Christ’s
life, his way of knowing the Father and living in complete and constant
relationship with him, opens up new and inviting vistas for human experience.
Saint John brings out the importance of a personal relationship with Jesus for
our faith by using various forms of the verb "to believe". In
addition to "believing that" what Jesus tells us is true, John also
speaks of "believing" Jesus and "believing in" Jesus. We
"believe" Jesus when we accept his word, his testimony, because he is
truthful. We "believe in" Jesus when we personally welcome him into
our lives and journey towards him, clinging to him in love and following in his
footsteps along the way.
To
enable us to know, accept and follow him, the Son of God took on our flesh. In
this way he also saw the Father humanly, within the setting of a journey
unfolding in time. Christian faith is faith in the incarnation of the Word and
his bodily resurrection; it is faith in a God who is so close to us that he
entered our human history.
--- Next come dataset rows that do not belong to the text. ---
First-principles data

- (11-23)-oriented Zr3N surface (R-3c): r2SCAN DFT-r2SCAN adsorption energy of atomic hydrogen -1.522 eV
- (001)-oriented AlFe2Th surface (Pmma): r2SCAN DFT-r2SCAN adsorption energy of atomic hydrogen -0.773 eV, E_ads of CO (r2SCAN) -1.94 eV, r²SCAN adsorption energy difference ΔE_H − ΔE_CO 1.17 eV
- RaCa2Pt (Cmcm), (010) surface: r2SCAN DFT-r2SCAN adsorption energy of atomic hydrogen -0.59 eV, E_ads of CO (r2SCAN) -1.653 eV, r²SCAN adsorption energy difference ΔE_H − ΔE_CO 1.06 eV
- Hf9Mo4Si (P63/mmc), (10-10) surface: r2SCAN DFT-r2SCAN adsorption energy of atomic hydrogen -1.44 eV
- (0001)-oriented AlCo2Ge2 surface (P-3m1): r2SCAN DFT-r2SCAN adsorption energy of atomic hydrogen 0.064 eV, E_ads of CO (r2SCAN) -1.05 eV, r²SCAN adsorption energy difference ΔE_H − ΔE_CO 1.11 eV
- (10-12)-oriented Hf2CaP3 surface (P-3m1): r2SCAN DFT-r2SCAN adsorption energy of atomic hydrogen 0.21 eV
- (001)-oriented Ag2Li3 surface (P4/mmm): r2SCAN DFT-r2SCAN adsorption energy of atomic hydrogen -0.765 eV
- Au2Pd3Ba (Cmmm), slab: large: r2SCAN (remark: −0.47 eV and −0.61 eV on other faces) DFT-r2SCAN adsorption energy of atomic hydrogen -0.82 eV
- (111)-oriented Cu6YO8 surface (Fm-3m): r2SCAN DFT-r2SCAN adsorption energy of atomic hydrogen -1.59 eV
- Co4Ga3Ge (Im-3m), (110) surface, slab: large: r2SCAN DFT-r2SCAN adsorption energy of atomic hydrogen -0.39 eV, DFT-r2SCAN adsorption energy of atomic sulfur -1.54 eV, r2SCAN adsorption energy of H relative to that of S 1.15 eV
- Zr8C3N4 (C2/m): r2SCAN DFT-r2SCAN adsorption energy of atomic hydrogen -0.94 eV
- (001)-oriented triclinic WCuO4 surface (P-1): r2SCAN DFT-r2SCAN adsorption energy of atomic hydrogen -0.93 eV
- (011)-oriented AlOsZr surface (Amm2), slab: large: r2SCAN DFT-r2SCAN adsorption energy of atomic hydrogen -0.917 eV
- (011)-oriented PtPdGe2 surface (P2_1/m): r2SCAN DFT-r2SCAN adsorption energy of atomic hydrogen -0.258 eV, E_ads of CO (r2SCAN) -0.75 eV, r²SCAN adsorption energy difference ΔE_H − ΔE_CO 0.49 eV
- (0001)-oriented ZrB surface (R-3m): r2SCAN DFT-r2SCAN adsorption energy of atomic hydrogen -1.29 eV
- (130)-oriented Nb3GeC surface (Cmcm): r2SCAN DFT-r2SCAN adsorption energy of atomic hydrogen -1.092 eV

Simulation summary

Rb2TiP2 (Ibam), at 600 K by r²SCAN+rVV10 => wavenumber below which vibrational modes carry 50% of the heat current 64 cm-1, wavenumber below which vibrational modes carry 90% of the heat current 355 cm-1
CaPt3O6 (Cmmm), at 600 K by DFT-r2SCAN => wavenumber below which vibrational modes carry 50% of the heat current 75 cm-1, wavenumber below which vibrational modes carry 90% of the heat current 184 cm-1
PBEsol run on BaF4Ge in #38 finished: computed smallest direct gap = 4.724 eV
r2SCAN+rVV10 run on F6Li2Ti in #162 finished: computed smallest direct gap = 5.334 eV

Simulation summary

Formula & System & Method & Unit cell dimension c [Å] & D_calc [g/cm^3] & Average nearest-neighbor distance [Å] & Shortest O–neighbor distance in the first coordination shell [Å] & Largest O–ligand distance in the first coordination shell [Å] & out-of-plane strain normal to (100) [%] & measured \\
\hline
tetragonal O₇Ru₂Sr₃ & -2.25% biaxial strain parallel to (100) & PBE & 20.01 & 6.122 & 2.101 & 1.941 & 2.015 & 1.452 & unstrained O7Ru2Sr3 (I4/mmm): a = 3.88, c = 20.68 Å \\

Calculated properties

manganese rhodium germanide Mn₃Rh₄Ge (I4/mmm, No. 139)
functional: DFT-r2SCAN
ε_2^inter(0.5 eV): 36
ε_2^inter(0.75 eV): 27
ε_2^inter(1 eV): 28
ε_2^inter(1.25 eV): 28
ε_2^inter(1.5 eV): 27
ε_2^inter(2 eV): 19

La-Cu-Zn compound La₂Cu₃Zn₂ (Cmcm, No. 63)
functional: DFT-r2SCAN
ε_2^inter(3 eV): 10
ε_2^inter(5 eV): 6.5

Ba2Ag5Au12 (R-3m)
functional: DFT-r2SCAN
ε_2^inter(0.5 eV): 117
ε_2^inter(0.75 eV): 51
ε_2^inter(1 eV): 27
ε_2^inter(1.25 eV): 20
ε_2^inter(1.5 eV): 17
ε_2^inter(2 eV): 9.8

La3CoGe (P21/m)
functional: DFT-r2SCAN
ε_2^inter(3 eV): 15
ε_2^inter(5 eV): 6.8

Far from divorcing us from reality, our faith in the
Son of God made man in Jesus of Nazareth enables us to grasp reality’s deepest
meaning and to see how much God loves this world and is constantly guiding it
towards himself. This leads us, as Christians, to live our lives in this world
with ever greater commitment and intensity.
Lumen Fidei 18
Reflection – I started blogging about this paragraph
of the encyclical yesterday and got so interested in an earlier part of it, on
how faith is very reasonable since everyone puts faith in people they trust,
that I never got to this crucial material. And it is so crucial that I didn’t
want to pass over it unremarked.
This paragraph
is, I would say, the key to the whole encyclical. It is in fact the key to the
whole of our religion, the whole Christian world-view. We are, if we are what
we should be, wholly Christ-centered. The person of Jesus, his words and deeds,
are the center of our life, what guides our choices, what conditions our whole
understanding of virtually every situation, every problem, everything. Jesus,
simply, has revealed to us the truth about life, the structure of reality, who
God is, who we are, and how we are to get from where we are now—an existence
conditioned by sin, death, frailty—to where we will be if we trust Him—an
existence unconditioned by anything except the love of God.
Jesus—believing
Him, believing in Him, believing that He is truthful—is at must remain the
absolute center and total focus of our own personal lives and of our efforts to
preach our faith, whatever form these take. It seems to me that this has been
the consistent and fundamental message of Pope Francis these past six months of
his papacy.
The last bit of
this paragraph is deeply important, and worth spending a bit of time meditating
on. I encourage people to really read it carefully. The Son of God, the eternal
Second Person of the Trinity, the One who knows the Father from before time
began, entered into our human reality, and so His perfect knowledge of God the
Father is now accessible to us through Him, in a human way. And because Jesus
is truthful and indeed Truth itself, our faith in Him grounds us in reality in
a way nothing else can.
The accusation
made against Christianity by some has always been that it makes its believers
disengaged from the world, unconcerned about temporal affairs in favor of
future heavenly bliss, accepting of the world as it is since the world as it is
doesn’t really matter all that much. That the historical record of Christianity
and the actual behavior of real Christians for 2000 years does not bear this
out in the slightest doesn’t seem to address the objection too much, which is
kind of funny when you think of it.
Christianity as
a religion has on the whole been marked for two millennia by its care for the poor
and needy on the one hand, and its constant building up (at times in a negative
and distressing way) of a temporal institutional structure—churches, schools,
etc. I’m still thinking about Rome and my experience there—whatever one thinks
of all the magnificent architecture and art in that city, it does not give the
impression of a religion detached from the temporal order, to say the least!
But the deeper
objection, perhaps, is that all this mystical nonsense about Jesus takes us out
of reality into some pie-in-the-sky fairy tale, and does in fact distort our
presence and engagement in the world. I suppose the question hinges on whether
or not Jesus really is ‘mystical nonsense’, and that of course is the whole
matter of faith.
But let us be
clear—the Jesus we believe in is a God who is so concerned for the world that
He came into the world precisely to set it at rights, and the whole imitation
of Christ leads us on that same path of service to the world, always knowing
that this is not the final goal, that the order of reality called ‘secular’ –
the here and now – is not the ultimate destination of humanity, but that God
comes to us here and now to communicate his love so that we can let Him bring
us to our final state of eternal communion with Him, and asks us to communicate
that same love by lives of loving service to our brothers and sisters.